The intern will be supervised by Mostafa Sadeghi (researcher, Inria) and Romain Serizel (associate professor, University of Lorraine), as members of the MULTISPEECH team, and will benefit from the research environment, expertise, and computational resources (GPU & CPU) of the team.


Audiovisual speech enhancement (AVSE) is defined as the task of improving the quality and intelligibility of a noisy speech signal by utilizing the complementary information provided by the visual modality, i.e., lip movements of the speaker [1]. Visual modality is especially important in high-noise situations, as it is less affected by acoustic noise. Because of that, AVSE could be exploited in several practical applications, including hearing assistive devices. Numerous works have already studied the integration of visual modality with audio modality to improve the performance of speech enhancement. While the majority of audiovisual speech enhancement algorithms rely on deep neural networks and supervised learning, they require very large audiovisual datasets with diverse noise instances to have good generalization performance.

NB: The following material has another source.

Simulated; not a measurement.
{"formula": "BaScCo4P4", "space_group": "P4/mmm", "property": "plasma frequency and Fermi velocity", "method": {"name": "r²SCAN", "program": "The DFT code and BoltzTraP2 26.3.1", "known_error": "In our tests on 28 metals, its plasma frequencies missed the measured ones by 13% in the median and were mostly too high, most of all in the magnets Fe and FeSn, at 1.7 and 2.6 times the measured."}, "notes": ["BoltzTraP2 interpolated the bands from 315 irreducible k-points. The sums over the Fermi surface are at 300 K, without spin–orbit coupling. The plasma frequency is Drude's, unscreened. All electrons are taken to have one mean free path λ, which isn't calculated. Correlations that make electrons heavier are left out.", "These are the figures of the magnetic order that is given, and can change much with that order.", "The remaining notes are on the crystal's structure and ground state.", "r²SCAN puts the magnetic metals Cr, Fe and Co too low in energy beside many of their compounds, so one that has been made can seem unstable, most of all where that element is among its competing phases.", "r²SCAN can give a metal moments that are too large, or that the real one lacks, and can choose the wrong order."], "caution": "The crystal's structure or ground state is in some doubt; see the notes after the results.", "values": {"plasma_frequency_eV": 3.61, "rms_fermi_velocity_1e5_m_per_s": 4.21, "resistivity_times_mean_free_path_1e-16_ohm_m2": 16.7, "lowest_plasma_frequency_eV": 2.14, "highest_plasma_frequency_eV": 4.15, "resistivity_times_mean_free_path_along_best_axis_1e-16_ohm_m2": 12.8, "resistivity_times_mean_free_path_along_worst_axis_1e-16_ohm_m2": 44.0, "spin_polarisation_of_current_percent": 18}, "structure": {"cell": {"a": 3.761, "c": 10.761}, "sites": [["Ba", "1a", 0, 0, 0], ["Sc", "1d", 0.5, 0.5, 0.5], ["Co", "4i", 0, 0.5, 0.2914], ["P", "2g", 0, 0, 0.3935], ["P", "2h", 0.5, 0.5, 0.1835]], "relaxed_in": "r²SCAN", "starting_structure": "a calculated one, made by putting other elements into a structure from the Materials Project or the Crystallography Open Database and relaxing it with the learned potential PET-OMat"}, "ground_state": {"method": "r²SCAN", "program": "dft", "energy_above_hull_meV_per_atom": 22, "magnetic_order": "ferromagnetic", "kind_of_order_is_decided_in_this_method": false}, "notes_on_the_results": {"notes": ["The plasma frequency is 4.15 eV in the ab plane and 2.14 along c, with a root mean square of 3.61.", "The resistivity times λ is 12.8 × 10⁻¹⁶ Ω m² in the ab plane and 44.0 along c, with a harmonic mean of 16.7.", "The mean plasma frequency is 2.77 eV for the majority spin and 2.31 eV for the minority spin, which add in squares. In these sums the two spins have 0.21 and 0.21 states per eV and atom, with root-mean-square velocities of 4.57 and 3.82 × 10⁵ m/s. With one relaxation time, the current's spin polarisation is 18%, in favour of the majority spin.", "The remaining notes are on the crystal's structure and ground state.", "The magnetic order is undecided, since the lowest states are too close to rank with confidence."]}, "run_times": {"this_property": ["r²SCAN single point with band energies, 5 runs (10 atoms, 800 k-points, spin-polarised): from 18 s (bands at 56 k-points) to 32 s (bands at 320 k-points) on 16 vCPUs (AMD EPYC), summing to 2.0 min.", "BoltzTraP2, band interpolation and Boltzmann transport, 3 runs (10 atoms): from 5 s (11 bands, 56 irreducible k-points) to 5 s (12 bands, 315 irreducible k-points) on 4 vCPUs (AMD EPYC), summing to 15 s.", "Together these used 34 vCPU-minutes."]}}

A recently introduced AVSE approach is based on unsupervised learning [2,3], where during a training phase, the statistical distribution of clean speech is learned from a clean audiovisual dataset. This is done using a deep generative model, e.g. variational autoencoder (VAE) [4]. Then, at test (inference) time, the learned distribution is combined with a noise model to estimate the clean speech signal from the available noisy speech observations.

Main activities

An important element of AVSE is audio-visual feature fusion, which should robustly and efficiently combine the two modalities. Current fusion mechanisms used for unsupervised AVSE are based on simple feature concatenation, which is not effective, as it treats the two feature streams on an equal basis. In fact, the audio modality usually contributes more than the visual modality, but in general, their contributions should be robustly balanced and weighted. In this project, we are going to develop efficient feature fusion modules based on attention models [5], which have proven very successful in different applications. The designed fusion module is supposed to robustly and efficiently incorporate the potentially different uncertainty (reliability) levels of the two modalities. We will then evaluate its effectiveness for AVSE.

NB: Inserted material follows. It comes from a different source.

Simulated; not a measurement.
{"formula": "Sn4TeSe3", "space_group": "Pm", "property": "electric field gradients and quadrupole couplings", "method": {"name": "r²SCAN+rVV10", "program": "dft", "known_error": "In our tests on 74 crystals, 83 quadrupole couplings of various elements lay typically 10% from the measured ones, and within 25% four times in five, though small ones can be far off."}, "notes": ["The gradients are for atoms at rest. Vzz is the tensor's principal value of largest size. A site's number counts its element's sites in the structure's order.", "Spin–orbit coupling is left out, which can move the gradients at and beside Sn and Te. In our tests it moved some heavy elements' by next to nothing, and Bi's in Bi₂Se₃ by over half."], "caution": "The crystal's structure or ground state is in some doubt; see the notes after the results.", "values": {"sites": {"Sn1": {"Vzz_1e21_V_per_m2": -2.58, "asymmetry": 0.48}, "Sn2": {"Vzz_1e21_V_per_m2": -3.24, "asymmetry": 0.34}, "Sn3": {"Vzz_1e21_V_per_m2": 1.67, "asymmetry": 0.32}, "Sn4": {"Vzz_1e21_V_per_m2": 1.58, "asymmetry": 0.23}, "Te": {"Vzz_1e21_V_per_m2": -3.75, "asymmetry": 0.74}, "Se1": {"Vzz_1e21_V_per_m2": -1.47, "asymmetry": 0.64, "Vzz_axis": "at 82° to its shortest bond (to Sn)"}, "Se2": {"Vzz_1e21_V_per_m2": -2.22, "asymmetry": 0.07, "Vzz_axis": "at 57° to its shortest bond (to Sn)"}, "Se3": {"Vzz_1e21_V_per_m2": -3.8, "asymmetry": 0.5, "Vzz_axis": "at 55° to its shortest bond (to Sn)"}}}, "structure": {"cell": {"a": 7.427, "b": 4.283, "c": 7.551, "beta": 109.25}, "sites": [["Sn", "1a", 0, 0, 0], ["Sn", "1a", 0.4896, 0, 0.5107], ["Sn", "1b", 0.0229, 0.5, 0.5196], ["Sn", "1b", 0.5017, 0.5, 0.9975], ["Te", "1a", 0.7572, 0, 0.2783], ["Se", "1a", 0.2581, 0, 0.7799], ["Se", "1b", 0.2596, 0.5, 0.2904], ["Se", "1b", 0.7598, 0.5, 0.7889]], "relaxed_in": "r²SCAN+rVV10", "starting_structure": "a calculated one from the Alexandria database"}, "ground_state": {"method": "r²SCAN+rVV10", "program": "dft", "energy_above_hull_meV_per_atom": 41, "magnetic_order": "none"}, "notes_on_the_results": {"notes": ["By Löwdin's projections, Se1's p orbital along the axis of Vzz holds 1.50 electrons, and the two across it 1.49 each on average; Se2's p orbital along the axis of Vzz holds 1.51 electrons, and the two across it 1.49 each on average; Se3's p orbital along the axis of Vzz holds 1.53 electrons, and the two across it 1.48 each on average. These counts move charge from anions to cations, so they compare only between sites with like neighbours, and to about 0.03 electron. In our tests an imbalance of under 0.2 electron followed the gradient poorly.", "The remaining notes are on the crystal's structure and ground state.", "Another structure of this formula, one from the Materials Project in space group Pm too but with its atoms arranged differently, lies 27 meV per atom below the crystal.", "The ground state's bands, in r²SCAN+rVV10, touch or overlap only slightly, and that functional can close a real gap."]}, "run_times": {"this_property": ["r²SCAN+rVV10 single point with electric field gradients (8 atoms, 168 k-points): 43 s on 4 vCPUs (AMD EPYC).", "r²SCAN+rVV10 single point (8 atoms, 168 k-points): 58 s on 4 vCPUs (AMD EPYC).", "Together these used 6.7 vCPU-minutes."]}}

[1] D. Michelsanti, Z.-H. Tan, S.-X. Zhang, Y. Xu, M. Yu, D. Yu, and J. Jensen, "An overview of deep-learningbased audio-visual speech enhancement and separation," IEEE/ACM Transactions on Audio, Speech, and Language Processing, vol. 29, pp. 1368–1396, 2021. 
[2] M. Sadeghi and X. Alameda-Pineda, "Switching variational auto-encoders for noise-agnostic audio-visual speech enhancement," IEEE International Conference on Acoustics, Speech and Signal Processing (ICASSP), 2021. 
[3] M. Sadeghi, S. Leglaive, X. Alameda-Pineda, L. Girin, and R. Horaud, "Audio-visual speech enhancement using conditional variational auto-encoders," IEEE/ACM Transactions on Audio, Speech, and Language Processing, vol. 28, pp. 1788 –1800, 2020. 
[4] D. P. Kingma and M. Welling, "An introduction to variational autoencoders," Foundations and Trends in Machine Learning, 2019. 
[5] A. Vaswani, N. Shazeer, N. Parmar, J. Uszkoreit, L. Jones, A. N. Gomez, L. Kaiser, and I. Polosukhin, "Attention is all you need," Advances in neural information processing systems, 2017.


Background in statistical (speech) signal processing, computer vision, machine learning, and deep learning frameworks (Python, PyTorch) is preferred.

Benefits package

  • Subsidized meals
  • Partial reimbursement of public transport costs
  • Leave: 7 weeks of annual leave + 10 extra days off due to RTT (statutory reduction in working hours) + possibility of exceptional leave (sick children, moving home, etc.)
  • Possibility of teleworking (after 6 months of employment) and flexible organization of working hours
  • Professional equipment available (videoconferencing, loan of computer equipment, etc.)
  • Social, cultural and sports events and activities
  • Access to vocational training
  • Social security coverage


About 500 euros/month